▶ EXERCISE AIM
The lines of the records that include "symmetry" should all be copied.
======== MATERIAL FOR THIS TASK
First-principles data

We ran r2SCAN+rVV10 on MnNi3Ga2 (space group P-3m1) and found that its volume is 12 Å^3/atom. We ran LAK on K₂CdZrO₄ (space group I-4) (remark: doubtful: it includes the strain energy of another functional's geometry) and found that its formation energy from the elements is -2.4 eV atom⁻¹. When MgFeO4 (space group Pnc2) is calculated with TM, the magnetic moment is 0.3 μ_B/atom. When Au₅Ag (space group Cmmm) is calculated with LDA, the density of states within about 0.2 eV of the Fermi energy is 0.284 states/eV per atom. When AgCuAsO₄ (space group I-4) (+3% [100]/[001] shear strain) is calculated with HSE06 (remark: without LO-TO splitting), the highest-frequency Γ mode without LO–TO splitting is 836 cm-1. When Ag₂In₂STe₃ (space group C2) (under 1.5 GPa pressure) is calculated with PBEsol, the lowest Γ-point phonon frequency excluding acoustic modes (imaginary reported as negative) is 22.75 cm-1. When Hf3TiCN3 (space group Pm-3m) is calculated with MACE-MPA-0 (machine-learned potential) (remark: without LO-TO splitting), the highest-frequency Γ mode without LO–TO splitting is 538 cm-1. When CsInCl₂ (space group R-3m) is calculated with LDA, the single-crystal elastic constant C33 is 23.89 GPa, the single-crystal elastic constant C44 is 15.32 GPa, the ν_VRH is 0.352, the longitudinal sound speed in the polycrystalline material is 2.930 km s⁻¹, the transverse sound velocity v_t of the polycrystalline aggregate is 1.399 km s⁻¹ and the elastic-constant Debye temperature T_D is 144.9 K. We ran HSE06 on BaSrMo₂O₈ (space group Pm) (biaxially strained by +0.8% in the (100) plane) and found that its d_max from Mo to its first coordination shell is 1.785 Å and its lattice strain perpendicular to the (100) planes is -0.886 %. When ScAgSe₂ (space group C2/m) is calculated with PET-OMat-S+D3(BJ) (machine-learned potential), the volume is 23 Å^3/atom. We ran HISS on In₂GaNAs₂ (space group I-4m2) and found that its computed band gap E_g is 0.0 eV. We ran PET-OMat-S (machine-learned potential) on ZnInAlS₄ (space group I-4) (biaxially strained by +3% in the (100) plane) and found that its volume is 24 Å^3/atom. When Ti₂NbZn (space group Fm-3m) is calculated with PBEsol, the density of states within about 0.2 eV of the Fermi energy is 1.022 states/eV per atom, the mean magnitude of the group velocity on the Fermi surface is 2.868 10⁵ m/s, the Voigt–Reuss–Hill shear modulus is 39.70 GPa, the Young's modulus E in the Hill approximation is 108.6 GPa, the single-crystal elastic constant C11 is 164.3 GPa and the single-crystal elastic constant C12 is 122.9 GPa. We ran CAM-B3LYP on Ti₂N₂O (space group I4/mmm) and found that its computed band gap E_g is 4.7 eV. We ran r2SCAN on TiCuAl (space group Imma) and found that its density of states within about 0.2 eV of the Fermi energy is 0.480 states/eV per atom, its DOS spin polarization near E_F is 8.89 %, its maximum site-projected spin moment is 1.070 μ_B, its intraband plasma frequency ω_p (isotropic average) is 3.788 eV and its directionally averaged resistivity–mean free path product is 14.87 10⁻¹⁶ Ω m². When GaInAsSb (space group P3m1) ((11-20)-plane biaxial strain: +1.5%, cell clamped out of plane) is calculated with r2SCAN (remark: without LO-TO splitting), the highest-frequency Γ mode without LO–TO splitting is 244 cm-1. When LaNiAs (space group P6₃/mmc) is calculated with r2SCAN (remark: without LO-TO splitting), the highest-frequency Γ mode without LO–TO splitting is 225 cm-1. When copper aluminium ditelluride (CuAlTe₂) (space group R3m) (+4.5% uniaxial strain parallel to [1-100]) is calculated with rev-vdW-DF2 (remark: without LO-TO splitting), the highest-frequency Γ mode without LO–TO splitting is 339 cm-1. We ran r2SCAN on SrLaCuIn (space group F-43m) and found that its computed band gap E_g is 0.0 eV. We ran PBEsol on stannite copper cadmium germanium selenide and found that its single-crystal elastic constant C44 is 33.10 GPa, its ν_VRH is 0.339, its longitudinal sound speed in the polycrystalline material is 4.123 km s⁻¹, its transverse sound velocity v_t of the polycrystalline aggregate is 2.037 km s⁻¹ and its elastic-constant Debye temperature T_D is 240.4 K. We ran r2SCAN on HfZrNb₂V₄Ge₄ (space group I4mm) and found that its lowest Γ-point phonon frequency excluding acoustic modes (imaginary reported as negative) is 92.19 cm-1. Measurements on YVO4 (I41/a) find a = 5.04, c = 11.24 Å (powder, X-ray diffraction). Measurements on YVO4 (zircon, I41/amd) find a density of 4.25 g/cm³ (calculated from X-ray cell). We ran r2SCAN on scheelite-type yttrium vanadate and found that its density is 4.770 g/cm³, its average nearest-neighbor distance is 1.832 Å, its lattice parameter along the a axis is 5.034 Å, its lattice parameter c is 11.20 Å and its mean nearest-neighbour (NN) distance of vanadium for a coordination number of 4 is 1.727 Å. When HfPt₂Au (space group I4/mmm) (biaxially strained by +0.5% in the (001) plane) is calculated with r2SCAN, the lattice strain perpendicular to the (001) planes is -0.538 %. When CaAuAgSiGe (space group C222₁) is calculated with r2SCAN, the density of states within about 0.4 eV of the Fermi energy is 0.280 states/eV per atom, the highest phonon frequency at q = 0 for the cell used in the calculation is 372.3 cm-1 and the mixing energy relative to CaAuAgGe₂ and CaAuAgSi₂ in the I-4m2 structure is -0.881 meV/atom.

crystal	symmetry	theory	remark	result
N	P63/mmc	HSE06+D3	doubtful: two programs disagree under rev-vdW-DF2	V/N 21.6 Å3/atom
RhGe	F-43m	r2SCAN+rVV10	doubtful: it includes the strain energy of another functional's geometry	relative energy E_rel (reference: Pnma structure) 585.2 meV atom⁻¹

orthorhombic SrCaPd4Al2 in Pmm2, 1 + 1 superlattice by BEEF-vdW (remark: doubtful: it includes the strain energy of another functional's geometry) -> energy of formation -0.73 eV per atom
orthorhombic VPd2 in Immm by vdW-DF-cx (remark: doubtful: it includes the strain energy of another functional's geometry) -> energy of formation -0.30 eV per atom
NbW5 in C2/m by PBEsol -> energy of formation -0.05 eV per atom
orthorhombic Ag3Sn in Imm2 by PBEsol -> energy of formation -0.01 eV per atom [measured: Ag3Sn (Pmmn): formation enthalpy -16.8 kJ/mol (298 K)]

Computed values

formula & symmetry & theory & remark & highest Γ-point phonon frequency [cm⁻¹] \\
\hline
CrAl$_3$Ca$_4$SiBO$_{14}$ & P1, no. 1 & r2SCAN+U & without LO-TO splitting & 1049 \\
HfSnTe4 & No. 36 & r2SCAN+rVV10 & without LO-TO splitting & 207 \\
================
▶ ANSWER TO THE EXERCISE
crystal	symmetry	theory	remark	result
formula & symmetry & theory & remark & highest Γ-point phonon frequency [cm⁻¹] \\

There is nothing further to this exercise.